### Study text
+-------+
While walking down the hall at the school where I was teaching, I came face-to-face with an eighth grade student who had transferred out of my class the previous quarter. Curious about the transfer, I stopped her and the conversation went like this:  

“Why did you transfer out of my class?”  

She replied:  “I don’t like you!” 

A glutton for punishment, I pressed her for more information: “What is it that you don’t like about me?”  

Placing her hands on her hips while swerving them from side-to-side, and rolling her eyes at me, she bluntly said “Lady, there ain’t nothing about you that I do like!”

Acting out my inner feelings would have landed me in prison for assaulting a child, so I mustered up a fake smile and walked on down the hall to my next class.

That little episode triggered a flashback in my mind of an encounter I had had with myself a few years earlier. Alone in my bedroom one cold rainy night, I gazed into the mirror and uttered the same words this fourteen-year-old had so bluntly spoken to me:  “I don’t like you; I have no idea who you are.”

As downtrodden as I was that night with feelings of no self-worth, and a realization that I had no idea who I was, I knew I’d better find my way out of this maze.

And thus over the next few months, I traveled back down a muddy road searching for answers to how and when I had come to this place.
+-------+
List, in order, every passage that appears inside quotation marks in the text about a teacher's encounter with a former student.

### Collected material
+-------+
Computed values

With ωB97M-V//ωB97X-D3(BJ), we obtain for the gas-phase dissociative ionization e⁻ + InCpMe → InMe⁺ + Cp + 2 e⁻ (remark: not checked against measurements) a thermochemical threshold energy at 0 K of 8.56 eV. With ωB97X-D3(BJ), we obtain for gaseous CuO⁻ (singlet, anion of: copper monoxide) a zero-point energy of 0.045 eV and a harmonic wavenumber of 732 cm-1. With r2SCAN, we obtain for an In atom (bonded to 5 O; 3.42 Å from the defect) at an O vacancy (charge +2; the missing O was bonded to 3 In; nearest metals In at 1.7 Å, In at 2.3 Å, In at 2.4 Å, In at 3.1 Å and In at 3.3 Å) in a-InGaZnO (In:Ga:Zn = 10:1:1) (remark: such values missed their lab check, which had only other elements; a learned potential made the glass; includes a lasting rearrangement of the glass) a quadrupole coupling C_Q of ¹¹⁵In of 132 MHz and a field-gradient asymmetry η of 0.88. With B3LYP-D4/C-PCM with no outer waters, we obtain for [SnCl4(OH)2]2- (solvent: water) (octahedral coordination, spin singlet) a O-H bond length of the most positive H of 0.971 Å, a zero-point energy of 77.6 kJ/mol and a coordination number of Sn of 6. Calculations on the reaction APTES → SiC9H23NO3(H)* (in which the surface's O-H bond parts, with what it took from the surface in brackets; APTES = (3-aminopropyl)triethoxysilane) on amorphous SiO2 with 4.1 OH/nm² (A = 1.45 nm², P = 10 Pa) with transition-state theory on HSE06-D3(BJ)//r2SCAN+rVV10 (remark: r2SCAN+rVV10 missed its lab check on sticking probabilities; no saddle was found; one patch of a glass that a learned potential made; the product can fall back, so it assumes a further step that takes 1 s; the slab has a lower form) yield a log10 of the net rate per site in s⁻¹, ignoring competing reactions (150 °C) of 4.2, a log10 of the net rate per site in s⁻¹, ignoring competing reactions (250 °C) of 0.9, a log10 of the net rate per site in s⁻¹, ignoring competing reactions (350 °C) of -2.1 and a log10 of the net rate per site in s⁻¹, ignoring competing reactions (450 °C) of -4.2. Calculations on P-doped 2H-WSe2 (P63/mmc, 6.25% of Se sites substituted, 2.0×10²¹ cm⁻³) (bulk layered host at its undoped r2SCAN+rVV10 lattice constants, regularly spaced neutral dopants, without spin-orbit effects) with HSE06 on r2SCAN+rVV10 geometries (remark: not checked against measurements) yield a Fermi level below the valence band edge (undoped host with as many holes in rigid bands) of 0.462 eV and a density of states at the Fermi level (undoped host with as many holes in rigid bands) of 1.1e+22 per eV per cm³. Calculations on As on Sn's site in rutile SnO2 (space group P42/mnm) (charge +1, no free-carrier scattering, 1e20 defects/cm³, averaged over directions) with PBEsol (partly with r2SCAN force constants) + T-matrix and Boltzmann transport (remark: the same calculation in r2SCAN missed its lab check on dopants that give free carriers; the defect's scattering is probably a little low) yield a lattice thermal conductivity at 200 K of 51.3 W/(m K), a lattice thermal conductivity at 400 K of 24.2 W/(m K) and a lattice thermal conductivity at 600 K of 15.7 W/(m K). Calculations on an additional Cl atom in a-Ti35Si22N43 (in one cell, at the highest saddle of the easiest endless path, with nearby atoms Si 2.52, Ti 2.54, N 2.60, Si 2.61, Ti 2.61, Ti 2.62, N 2.64, N 2.81, N 2.87, Ti 3.02 Å away) with r2SCAN (remark: a learned potential made the glass) yield a Bader charge of Cl of -0.76 e, a rough partial volume of Cl of 8.2 Å³, a change in the cell's magnetic moment on adding Cl of 0.03 μB and a largest displacement of a host atom (one of N) of 0.86 Å.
+-------+
### Completed exercise
The passages inside quotation marks are:
- “Why did you transfer out of my class?”
- “I don’t like you!”
- “What is it that you don’t like about me?”
- “Lady, there ain’t nothing about you that I do like!”
- “I don’t like you; I have no idea who you are.”